- [Directions]: List, in order, all the arguments passed to fs.create in the thread on when it is safe to discard a block in the application layer.
++++ Text segment ++++
You are viewing a plain text version of this content. The canonical link for it is here.
Posted to common-user@hadoop.apache.org by Cagdas Gerede <ca...@gmail.com> on 2008/04/17 04:40:20 UTC

Help: When is it safe to discard a block in the application layer

I am working on an application on top of Hadoop Distributed File System.

High level flow goes like this: User data block arrives to the application
server. The application server uses DistributedFileSystem api of Hadoop and
write the data block to the file system. Once the block is replicated three
times, the application server will notify the user so that the user can get
rid of the data since it is now in a persistent fault tolerant storage.

I couldn't figure out the following. Let's say, this is my sample program to
write a block.

byte data[] = new byte[blockSize];
out.write(data, 0, data.length);
...

where out is
out = fs.create(outFile, FsPermission.getDefault(), true, 4096,
(short)replicationCount, blockSize, progress);


My application writes the data to the stream and then it goes to the next
line. At this point, I believe I cannot be sure that the block is replicated
at least, say 3, times. Possibly, under the hood, the DFSClient is still
trying to push this data to others.

Given this, how is my application going to know that the data block is
replicated 3 times and it is safe to discard this data?

There are a couple of things you might think:
1) Set the minimum replica property to 3: Even if you do this, the
application still goes to the next line before the data actually replicated
3 times.
2) Right after you write, you continuously get cache hints from master and
check if master is aware of 3 replicas of this block: My problem with this
approach is that the application will wait for a while for every block it
needs to store since it will take some time for datanodes to report and
master to process the blockreports. What is worse, if some datanode in the
pipeline fails, we have no way of knowing the error.

To sum-up, I am not sure when is the right time to discard a block of data
with the guarantee that it is replicated certain number of times.

Please help,

Thanks,
Cagdas

Re: Help: When is it safe to discard a block in the application layer

Posted by Cagdas Gerede <ca...@gmail.com>.
In DataStreamer class (in DFSClient.java), there is a line in run() method
like this:

* if (progress != null) { progress.progress(); }*

I think the progress is called only if the block is replicated at least
minimum number of times.

I can pass my progress object and wait on it until this method is invoked to
delete my application cache.


Does this seem right? Am I missing something?

Thanks for your answer.

-- 
------------
Best Regards, Cagdas Evren Gerede
Home Page: http://cagdasgerede.info


On Thu, Apr 17, 2008 at 10:21 AM, dhruba Borthakur <dh...@yahoo-inc.com>
wrote:

>  The DFSClient caches small packets (e.g. 64K write buffers) and they are
> lazily flushed to the datanoeds in the pipeline. So, when an application
> completes a out.write() call, it is definitely not guaranteed that data is
> sent to even one datanode.
>
>
>
> One option would be to retrieve cache hints from the Namenode and determine
> if the block has three locations.
>
>
>
> Thanks,
>
> dhruba
>
>
>  ------------------------------
>
> *From:* Cagdas Gerede [mailto:cagdas.gerede@gmail.com]
> *Sent:* Wednesday, April 16, 2008 7:40 PM
> *To:* core-user@hadoop.apache.org
> *Subject:* Help: When is it safe to discard a block in the application
> layer
>
>
>
> I am working on an application on top of Hadoop Distributed File System.
++++ Data below ++++
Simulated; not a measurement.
{"series": "A molecule breaks one of a surface atom's bonds (the etchant: HCl; the proton's relay: none; the atom's end groups: (OH); the atom's bonds to the solid: 3; the kind of bond: one to the solid)", "what_changes": "the surface and its site, and where an atom has unlike bonds the one that breaks", "about": "These values are gathered from the members' own records, and the series may have further members that aren't given here. A pair of members is compared in the methods that have both. The methods disagree on it if two put it in opposite orders, each by more than any stated margin, and it's otherwise too close to tell if one is within that margin. Signs are counted likewise. A percentage is null where the mean size is within the margin. Agreement between methods doesn't show that they're right.", "quantities": [{"quantity": "the barrier from the lowest earlier minimum on the surface to the saddle, in eV", "methods_and_checks": ["Plane-wave PAW DFT on slabs in the DFT code, with no zero-point terms. A learned potential proposed the structures, r²SCAN+rVV10 converged them, and any other method is a single point on those. Where 19 saddles from the same search were set against experiments, mostly for small molecules on silicon and metals, r²SCAN+rVV10's energy from the gas was off by 0.38 eV on average (76% of their mean size), and too low in 18. Against seven measured activation energies of eliminations from silanes, halodisilanes and germanes in the gas, r²SCAN+rVV10 with zero-point terms was off by 0.18 eV on average (8%), and missed our mark on the changes between like reactions (0.28 eV off, or about 100% of their mean size). On those molecules ωB97M-V (7%) and CCSD(T) (5%) met our marks. The highest step of one atom's removal didn't predict the measured activation energies of eight whole etches of Si and SiO₂, and missed our mark. Four of those, all by halogens or their atoms, had a stage for which no path to a stable product was found, and the other four were off by 1.0 eV on average (about 80%). RPBE has no dispersion term, so can put a state that dispersion binds, as it does a large adsorbed molecule, far too high. The methods' agreement is therefore also counted without it. A value “on a cluster” is a hybrid's on the slab, corrected to the named method on a cluster that is cut from it, and so isn't independent of that hybrid's."], "members": [{"member": "Si(100)-(2×1), with one OH and one H on each dimer, and every OH on the same side of the row; site 1; (*Si)₂(*SiH)Si(OH); bond to *Si (a back bond)", "note": "Its own record lists a doubt.", "r²SCAN+rVV10": 2.26, "CCSD(T) on a cluster": 2.44, "HSE06-D3(BJ)": 2.33, "rev-vdW-DF2": 2.18, "RPBE": 2.38, "ωB97M-V": 2.29}, {"member": "Si(100)-(2×1), with one OH and one H on each dimer, and every OH on the same side of the row; site 1; (*Si)₂(*SiH)Si(OH); bond to *SiH (a dimer bond)", "r²SCAN+rVV10": 1.0, "CCSD(T) on a cluster": 1.25, "HSE06-D3(BJ)": 1.14, "rev-vdW-DF2": 0.96, "RPBE": 1.18, "ωB97M-V": 1.22}, {"member": "amorphous SiO₂ with 4.1 OH per nm²; site 1; (*O)₃Si(OH); bond to *O (a back bond)", "note": "Its own record lists a doubt.", "r²SCAN+rVV10": 1.25, "CCSD(T) on a cluster": 1.33, "HSE06-D3(BJ)": 1.25, "rev-vdW-DF2": 1.24, "RPBE": 1.38, "ωB97M-V": 1.22}, {"member": "amorphous SiO₂ with 4.1 OH per nm²; site 3; (*O)₃Si(OH); bond to *O (a back bond)", "note": "Its own record lists a doubt.", "r²SCAN+rVV10": 1.37, "CCSD(T) on a cluster": 1.56, "HSE06-D3(BJ)": 1.41, "rev-vdW-DF2": 1.35, "RPBE": 1.44, "ωB97M-V": 1.44}, {"member": "α-cristobalite SiO₂(101) with 4.9 single silanols per nm²; site 1; (*O)₃Si(OH); bond to *O (a back bond)", "r²SCAN+rVV10": 1.34, "CCSD(T) on a cluster": 1.4, "HSE06-D3(BJ)": 1.35, "rev-vdW-DF2": 1.34, "RPBE": 1.45, "ωB97M-V": 1.29}], "agreement": {"margin": 0.03, "all methods but CCSD(T) on a cluster and RPBE": {"on_each_member's_sign": {"agree": 5, "disagree": 0}, "on_each_pair's_order": {"agree": 8, "disagree": 0, "too_close_to_tell": 2}}, "all methods": {"on_each_member's_sign": {"agree": 5, "disagree": 0}, "on_each_pair's_order": {"agree": 8, "disagree": 0, "too_close_to_tell": 2}}, "HSE06-D3(BJ) against r²SCAN+rVV10": {"on_each_member's_sign": {"agree": 5, "disagree": 0}, "on_each_pair's_order": {"agree": 9, "disagree": 0, "too_close_to_tell": 1}, "mean_difference": 0.052, "mean_absolute_difference_as_percent_of_the_mean_size": 3.6, "mean_absolute_difference_in_changes_between_members_as_percent_of_their_mean_size": 12.9}, "rev-vdW-DF2 against r²SCAN+rVV10": {"on_each_member's_sign": {"agree": 5, "disagree": 0}, "on_each_pair's_order": {"agree": 9, "disagree": 0, "too_close_to_tell": 1}, "mean_difference": -0.03, "mean_absolute_difference_as_percent_of_the_mean_size": 2.1, "mean_absolute_difference_in_changes_between_members_as_percent_of_their_mean_size": 7.2}, "ωB97M-V against r²SCAN+rVV10": {"on_each_member's_sign": {"agree": 5, "disagree": 0}, "on_each_pair's_order": {"agree": 8, "disagree": 0, "too_close_to_tell": 2}, "mean_difference": 0.048, "mean_absolute_difference_as_percent_of_the_mean_size": 5.5,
++++
- [Result of the exercise]: The arguments passed to fs.create are, in order, outFile, FsPermission.getDefault(), true, 4096, (short)replicationCount, blockSize and progress.